Chios, 4th cent. B.C. (Theopompus, Histories 115 FGrHist F204 =Athenaeus 517d-518a. G)

Several features of the libertine conduct attributed by Theopompus to the Etruscans occur also in Plato’s ideal State (no. 73) and in Xenophon’s description of Sparta (no. 97). However inaccurate this account may be of Etruscan behaviour, it provides (by inversion) a guide to what a fourth-century Greek considered normal in his own culture. [31]

Sharing wives is an established Etruscan custom. Etruscan women take particular care of their bodies and exercise often, sometimes along with the men, and sometimes by themselves. It is not a disgrace for them to be seen naked. They do not share their couches with their husbands but with the other men who happen to be present, and they propose toasts to anyone they choose. They are expert drinkers and very attractive.

The Etruscans raise all the children that are born, without knowing who their fathers are. The children live the way their parents live, often attending drinking parties and having sexual relations with all the women. It is no disgrace for them to do anything in the open, or to be seen having it done to them, for they consider it a native custom. So far from thinking it disgraceful, they say when someone ask to see the master of the house, and he is making love, that he is doing so-and-so, calling the indecent action by its name.

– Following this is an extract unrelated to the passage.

higher in r²SCAN than in the RPA with G₀W₀'s edge, and 0.42 higher in HSE06 (20 and 14% of G₀W₀'s gap). DD-PBE0's and HISS's differed from the RPA's by 2 and 4% of it (root mean squares). No energy or level of this defect in an amorphous film was compared with a measurement, so those and their trends with composition are unchecked. We found no sound measured energy of a peroxide of In, Ga or Zn. In crystals, the enthalpies of making Li₂O₂, SrO₂ and BaO₂ from their metals' oxides and O₂ were compared with measured ones, at 298 K and with r²SCAN's harmonic modes. HSE06's were too high by 0.29 eV for each added O (a root mean square; 49% of their size), which misses our bar of 0.2 eV, DD-PBE0's by 49%, HISS's by 41% and r²SCAN's by 27%. HSE06's changes between metals were off by 17% of the measured changes, within our bar of 50%. In crystalline β-Ga₂O₃ a spin resonance is put down to a hole that traps itself on one O, though that is disputed. r²SCAN's search found none there, which is a miss. HSE06's direct relaxation was added after that, and so doesn't count, but traps one, with its level 0.14 eV (3% of the gap) over the valence edge. HSE06's gap of amorphous InGaZnO₄ is 21% under measured ones, and DD-PBE0's and HISS's are 8 to 9% over."], "members": [{"member": "In:Ga:Zn = 3:1:0, cooled at 10 K/ps", "note": "Over 8 of 8 sites, with a standard error of about 0.06.", "HSE06, relaxed": 1.64}, {"member": "In:Ga:Zn = 3:1:1, cooled at 10 K/ps", "note": "Over 8 of 8 sites, with a standard error of about 0.08.", "HSE06, relaxed": 1.69}, {"member": "In:Ga:Zn = 3:1:2, cooled at 10 K/ps", "note": "Over 7 of 7 sites, with a standard error of about 0.09.", "HSE06, relaxed": 1.61}]}]}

When they are having sexual relations either with courtesans or within their family, they do as follows: after they have stopped drinking and are about to go to bed, while the lamps are still lit, servants bring in courtesans, or boys, or sometimes even their wives. And when they have enjoyed these they bring in boys, and make love to them. They sometimes make love and have intercourse while people are watching them, but most of the time they put screens woven of sticks around the beds, and throw cloths on top of them.

They are keen on making love to women, but they particularly enjoy boys and youths. The youths in Etruria are very good-looking, because they live in luxury and keep their bodies smooth. In fact all the barbarians in the West use pitch to pull out and shave off the hair on their bodies.


Notes

31. On Etruscan women, see Bonfante Warren, 1984. Cf. no. 166, the story of Lucretia, in which the Roman matron works virtuously at her wool while the Etruscan princesses enjoy a dinner party.